The Captain David Pugh House:Setting and Exterior


This is a rural, river-front family farmstead, nestled between Cacapon Mountain and Cacapon River. The mountain is quite steep, but the land between the house and the river is fairly flat and is used primarily as pasture.

This property is located between Cacapon Mountain and Cacapon River. Cacapon River Road (Route 14) runs at the base of the mountain, and the house and pastures are downhill across the road toward the river. A dry laid stone retaining wall separates the shallow U-shaped driveway from the front yard.

Standing in front of the house facing it, there are mountains at your back and off to each side. You are facing due east, as the house is laid out on the cardinal coordinates. The house was built in two sections, the original 1835 portion to the right, and a 1910 addition to the left.


Front (West) / Side (South) View

The 1835 portion is approximately 20 by 40 feet with a standing seam metal roof. On each gabled (north and south) end there is a stone chimney (the north chimney is hidden within the 1910 addition). The upper story has five evenly spaced 6-over-6 double hung windows, the lower story has four 9-over-6 windows flanking the centered door. There is a three-pane transom over the door. Operating wooden shutters flank the windows. There is a stone porch approximately 10 by 10 feet in front of the door with a front-gabled metal roof that starts at the house just under the center upper floor window. The south end has a window on each side of the chimney, again 6-over-6 on the second floor and 9-over-6 on the first, with shutters, plus two 4-pane attic windows.

Side (South) View

The back (east face) features a full-width veranda on each floor across the main section. The windows and door are similar to the front, except that the second story has a door opening onto the veranda in place of the center window. There are two walkout cellar doors.

Rear (East) View

The 1910 addition is also two stories but it starts lower and has shorter stories. The front of the addition is flush with the front of the main section. The addition has two 6-over-6 windows on the each floor, with shutters, and the first floor has a door centered between the windows. The north gabled end has one door on the first floor opening out onto a roofed porch, and one 6 -over-6 window on the second story directly over the door, plus a small attic window. The rear of the addition has two 6-over-6 windows on each floor. Since the site slopes down from west to east the rear stone foundation of the addition is about six feet high, versus one foot in front.


This house has seen remarkably few alterations. The only indoor plumbing in the house as of the late 1980’s when the last of the Brills moved out was a kitchen sink, and that was supplied with water piped from the nearby springhouse. The electrical system consisted of one outlet and one overhead light in each room.

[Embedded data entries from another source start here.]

Output of a DFT surrogate for possibly hypothetical materials (not calculations).

trigonal InTe8Ti6 [P-3] was studied in ML-r²SCAN, where its resistivity times mean free path equals 56.0 ×10⁻¹⁶ Ω m².
orthorhombic Al2BaMgMnTe6 [Cmcm] was studied in ML-r²SCAN, where its highest longitudinal phonon frequency at gamma equals 356 cm-1.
| Compound | Method | Conduction band offset of MgO with respect to Zn2V2O7 [eV] |
|---|---|---|
| MgO (100)/Zn2V2O7 (111) heterostructure | ML-r2SCAN+rVV10 with HSE06 band edges | 4.24 |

When the house was auctioned off in the early 1990’s the purchaser began a round of renovation that included upgraded electric service, a septic system, a drilled well, indoor plumbing (with 2-1/2 baths), electric baseboard heat, refinished floors, and new veranda railings. These renovations were not completed, however, and a number of necessary maintenance items were neglected.

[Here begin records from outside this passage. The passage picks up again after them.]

Surrogate-model predictions (not first-principles results)

C49-TiSi2 on AlN(0001); ML-r2SCAN with HSE06 band edges (remark: this method failed a lab check); n-type barrier height 2.6 eV
C9H8N3O5SV (P21/m); ML-r2SCAN+rVV10; electron band mass 6 mₑ
P4/mmm NbRu(110) on P63/mmc WS2(0001); ML-r2SCAN+rVV10 with HSE06 band edges (remark: this method failed a lab check); n-type barrier height 0.7 eV
amorphous 75.3ZrO2-17.2SiO2-7.5Y2O3 (mol%); ML-r2SCAN+rVV10 (remark: a learned potential made the glass); mass density (ρ) 5.0 g cm⁻³
a-As45Zr11S27Te17; ML-r2SCAN+rVV10 (remark: a learned potential made the glass); mass density (ρ) 4.4 g cm⁻³
Mg3IrAg2 (Cmmm, no. 65); ML-r2SCAN meta-GGA; Drude plasma energy ħΩ_p 5.7 eV
Rb3K2OsO6 (P-4, no. 81); ML-r2SCAN meta-GGA; effective mass of a hole (m*_h) 17 mₑ
amorphous 68.9In2O3-19.8Nb2O5-11.3WO3 (mol%); ML-r2SCAN+rVV10 (remark: a learned potential made the glass); energy of formation ΔE_f -2.1 eV per atom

When the current owners purchased the property in 1998 it was in need of extensive repairs and renovation. The historic nature of this house is important to the current owners and they made every reasonable effort to maintain and restore historical elements of the house. The recent, but cheap and modern, master bathroom was gutted and redone in a more appropriate style using beadboard wainscoting and a clawfoot tub. The unique door frame molding details were recreated in the master bath doorway and in the closet for the plumbing/electric in the front hallway. The entire interior was painted in a color scheme designed to accentuate the architectural moldings, chair rails, and mantels.

Some historical compromises were made, especially in light of the fact that the house is now being used as a full-time residence for two adults and two children. The old, leaky double-hung window sashes were replaced with insulated vinyl window units, but in deference to the appearance of the house the original 9 over 6 style on the first floor windows was maintained, and the windows include integrated sculpted muntins. Additionally, due to extensive rot, the rear verandas and the front porch were rebuilt using modern methods and materials, but the unique “fin” details at the eaves were salvaged in the rear and recreated in the front.


An addition to the original two-story house was build circa 1910. A grandson of Smith Brill recalls that Smith had built or at least completed building this addition. The addition is sited on the north gable end of the original house. It encloses the north chimney. It is similar in appearance to the original house in that it is two stories, has a stone foundation, wood clapboard siding, and metal roof, however the foundation and the stories themselves are not as high as the original. It includes a small porch on the north end.